It seems a contradictory message to promote to teachers, that we should be planning across our curriculum where students ‘forget’ information. This post argues that forgetting is not a failure of learning—it’s part of it. And unless we plan for it, we undermine our own teaching.
Teachers spend hours planning what to teach, but far less time planning when and how to revisit it.
Without planned retrieval, learning is lost—not because students are failing, but because forgetting information is normal, and very much part of the learning process. Retrieving content helps build storage.
The key question, therefore, is how do teachers design their curriculum to make memory stick, and where are there opportunities to forget?

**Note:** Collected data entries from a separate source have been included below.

First-principles data

Formula & Space group & Method & Result & observed \\
\hline
triclinic Zr$_2$MoO$_6$ & P$\bar{1}$, No. 2 & r2SCAN+U & D$_{calc}$ 6.08 g cm⁻³; ΔE vs. competing phases 74 meV atom⁻¹ & - \\
YGaTeO6 & P-31c & r²SCAN & D$_{calc}$ 5.76 g cm⁻³; ΔE vs. competing phases -14 meV atom⁻¹; E$_{coh}$ 5.17 eV per atom & - \\
orthorhombic La$_3$CuO & Cmcm, No. 63 & r²SCAN & D$_{calc}$ 6.77 g cm⁻³; ΔE vs. competing phases 52 meV atom⁻¹; E$_{coh}$ 4.95 eV per atom; density of states at the Fermi energy 0.83 per eV per atom & - \\
cubic Mg$_{24}$Ni$_7$MnO$_{32}$ & Pm$\bar{3}$m, No. 221 & r2SCAN+U & D$_{calc}$ 4.36 g cm⁻³; ΔE vs. competing phases 2 meV atom⁻¹ & - \\
orthorhombic Sr$_2$Au$_3$Ge$_5$ & Ibam, No. 72 & r²SCAN & D$_{calc}$ 8.67 g cm⁻³; ΔE vs. competing phases 29 meV atom⁻¹; E$_{coh}$ 3.78 eV per atom; density of states at the Fermi energy 0.30 per eV per atom & - \\
cubic YN & F$\bar{4}$3m, No. 216 & r²SCAN & D$_{calc}$ 4.68 g cm⁻³; ΔE vs. competing phases 293 meV atom⁻¹; E$_{coh}$ 6.12 eV per atom & YN (Fm-3m): density 5.9 g/cm³, cohesive energy 1197 kJ/mol (heats of formation) \\
hexagonal U$_2$Ir$_3$Ga & P6$_3$/mmc, No. 194 & r²SCAN & D$_{calc}$ 17.70 g cm⁻³; ΔE vs. competing phases -36 meV atom⁻¹; E$_{coh}$ 6.61 eV per atom; density of states at the Fermi energy 0.84 per eV per atom & - \\
rhombohedral ordered Sn$_{0.75}$Ge$_{0.25}$Te & R3m, No. 160 & r2SCAN+rVV10 & D$_{calc}$ 6.25 g cm⁻³; ΔE vs. competing phases 19 meV atom⁻¹; E$_{coh}$ 3.27 eV per atom & - \\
PBE+D3(BJ) run on In3NAs2 in I-4m2 finished: lowest zone-center optical phonon frequency (negative if imaginary) = 36.09 cm-1
SCAN run on ordered Ta0.5Nb0.5B in Amm2 finished: computed VBM–CBM gap = 0.00 eV
PET-OMAD-S (machine-learned potential) run on IrPt2PdSi4 in Pm finished: E_f = -0.73 eV/atom
PBEsol run on platinum manganese in Pm-3m (remark: not the ground state) finished: electronic density of states near the Fermi level (within about 0.2 eV) = 0.615 states/eV per atom, mean Fermi speed = 5.615 10⁵ m/s, DOS spin polarization near EF = -41.38 %, largest local spin magnetic moment μ_spin = 3.828 μB; vs measured: MnPt (ordered): ordered moment 4.3 μB (for Mn, neutron diffraction)
PET-OMAD-S (machine-learned potential) run on Al2Mo in Fmmm finished: lowest zone-center optical phonon frequency (negative if imaginary) = 94.73 cm-1
rev-vdW-DF2 run on Sn3PbGe4Si4 in Cm, +0.5% uniaxial strain along [010] finished: electronic density of states near the Fermi level (within about 0.4 eV) = 0.065 states/eV per atom
HSE06@PBE run on Ge6Sn2Se7Te in Pm finished: computed VBM–CBM gap = 0.51 eV
HSE06 run on tungsten diselenide, nanosheet, on the lattice of WS2 finished: computed VBM–CBM gap = 2.02 eV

Cognitive science shows that memory decays unless it’s retrieved and rehearsed. Yet many schemes of work are packed with new content and leave no space for revisiting. Teachers feel under pressure to teach the full curriculum and move on—before the learning has even stuck.
In short: we must plan for forgetting as deliberately as we plan for delivery. This means, delays must be built into the teaching process (see spaced practice).
Forgetting isn’t failure; it’s a feature of how the brain works. If we don’t plan for it, we risk losing learning entirely.
A growing audience of teachers are becoming familiar with cognitive science; they know that spaced and interleaving practice are research-backed techniques that aid the schematic sequence.
Walking through a woodland without a path is challenging. We have to push through the vegetation. But if we continue to use the same path over and over, a track gradually forms, and it becomes easier to follow the trail. However, ‘if we stop using the trail, the vegetation grows back, and the trail slowly disappears.
Most teachers know that students forget content. But fewer understand that the brain is designed to forget—unless prompted otherwise. Without revisiting, reconnection and rethinking, knowledge simply fades.
It’s not a flaw in students; it’s a flaw in our planning.
Planning for Forgetting
Teacher professional development often stops at “What is retrieval practice?” without answering: when, how often, and why? If schools don’t train teachers to plan for forgetting, they’re only preparing them to teach—not to ensure long-term learning.
Instead, teachers should embed “planned forgetting” by designing curriculum space for retrieval. Curriculum design should not only scaffold new knowledge, but build space to revisit and reteach. This, of course, is a fine balance between curriculum time available and how memory is made.
- Spaced practice – Rather than revising everything at the end of term, build in regular reviews.
- Cumulative quizzing – Don’t just test this week’s topic. Spiral in questions from last month, last term, last year.
- Lagged homework – Assign tasks that revisit old topics, not just reinforce the current one.
- Retrieval slots – Add 5-minute “memory workouts” in every lesson.
- Mark schemes for memory – Include past content in assessments. Make it count.
Use the “encoding, storage, retrieval” framework to align planning with how memory works. Teach students the science too—it builds metacognition and motivation.
- Do teachers in your school know the forgetting curve?
- Where in the curriculum do students retrieve prior learning?
- How far back do your assessments spiral content?
- Is spaced practice built into your scheme of work?
- Are staff confident planning retrieval beyond quizzing?
- When was CPD last focused on memory science?
- How are misconceptions identified and retaught?
- What strategies are used to retrieve for SEND students?
- How is long-term retention measured across the school?
- Do students know why forgetting happens?
Like a spider’s web, long-term learning requires anchor points, structured connections and space for repair. Retrieval is the thread that ties ‘forgetting’ all together.
The goal isn’t to add more content—it’s to teach smarter by giving the brain what it needs: time to forget, then retrieve.